I've always believed that, if you could imagine God as an artist, His pallet is full of wonderful colors and, by comparison, the human palette merely contains various shades of gray. God can use all of His existence to express Himself... nature, angels, weather, free will, His will, comets, galaxies, the universe itself are all individual colors available to Him in His palette. We can barely understand the complexities of human existence and are incapable of God's options. The simple constraint of time means we struggle to understand actions, consequences and events that occur over multiple generations. But, for God, our centuries are but a second.

What is beautiful about The Dolorous Passion is that it feels like we're getting a glimpse into this big picture. Since time has no meaning to God, when we see tying of Adam to Jesus, from Noah to the Last Supper, from David to Nicodemus, of Roman soldiers to Jesus infancy and his very birth, etc., it all makes sense in some much larger level... like by reading the bible we have understood the players in the story, but not the grandeur and the connections of the story itself... it's the difference between understanding a movie trailer and understanding the movie in its entirety.

Emmerich's visions of Jesus visiting Purgatory, Limbo and Hell after his crucifixion and before his resurrection are riveting, daunting, scary and, on some level, familiar and true.

Reading this book has been a wonderful experience and I strongly suggest anyone looking for a better, fuller understanding of their faith to take the time to visit the wonderful visions of Sister Anne Catherine Emmerich.

You will never forget it.

Monday, September 10, 2007

Breach (2007)

I've heard it said that the true makeup of a man is what he does when no one is looking and the film Breach illuminates that distinction between our private acts and our public acts to great effect. The story of Breach is an intriguing one. It is the true life story about a novice FBI agent assigned to help uncover the workings behind the greatest and most damaging traitor and spy in American history.

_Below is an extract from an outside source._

Calculated properties

According to r²SCAN+D4, SbI3 (space group P63/mmc) has an electron effective mass for density of states calculations of 8.24 m₀, a minimum CB to CB+1 separation ΔE_min around the CBM of 0.00 eV, an effective electron mass mn* in the direction of lowest mass of 0.46 m₀, a heaviest principal electron mass of 16.84 m₀, an interband spacing to the next-higher band at the electron band edge of 0.00 eV and a hole DOS mass of 2.92 m₀.
At the r²SCAN+rVV10 level, BaSnS2 (space group P2_1/c) shows an electron effective mass for density of states calculations of 2.34 m₀, an effective electron mass mn* in the direction of lowest mass of 0.23 m₀, a heaviest principal electron mass of 1.65 m₀, an interband spacing to the next-higher band at the electron band edge of 0.24 eV, a hole DOS mass of 1.66 m₀ and a lowest hole effective mass in any crystal direction of 0.62 m₀.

Ryan Phillippe plays Eric O'Neill, the young and hungry FBI agent and Chris Cooper brilliantly portrays legendary spy Robert Hanssen, who's double-life caught everyone by surprise. Hanssen was a walking dichotomy of morality. He was both a very devout Roman Catholic who avoided occasions of sin while, at the same time, providing information to the Russians that he knew would cause the death of many double-agents.

I have found, in my life, that the more I understand my faith, Catholicism, the farther away from Heaven I get. It's the difference between being a good person and being a holy person. It's not that I won't make it to Heaven, or that I can't make it, or that my faith is keeping me from it... it is that the more I understand what is required, the more I understand what being holy means and what is expected from me through my faith, the more I realize how incapable I am of getting there on my own. After all, how can an imperfect being reach perfection without assistance from the perfectly divine?

O'Neill and Hanssen in church.

It's this reliance on faith, propelled by his own sin, that Cooper so effectively shows in Breach. The man is in a constant state of various levels of agony. The film subtly shows his devout faith as a requirement, a balancing act, because of his moral flaws driven by arrogance and pride are causing him to commit mortal sins against the very God he worshiped. I never sensed Hanssen's faith was fake, or put on for show, but instead the moral weight on the scales of his soul that kept him from falling forever into a self-created hellish abyss.


Other wonderful actors, such as Laura Linney, Gary Cole and Dennis Haysbert round out the cast, but it is the weighted, struggled and tortured performance by Cooper that takes this spy film to an entirely different level.

Breach
brings one of the darkest moments in U.S. intelligence history to the screen with a multi-layered, effectively moving and intriguing film filled with at least one Academy Award worthy performance.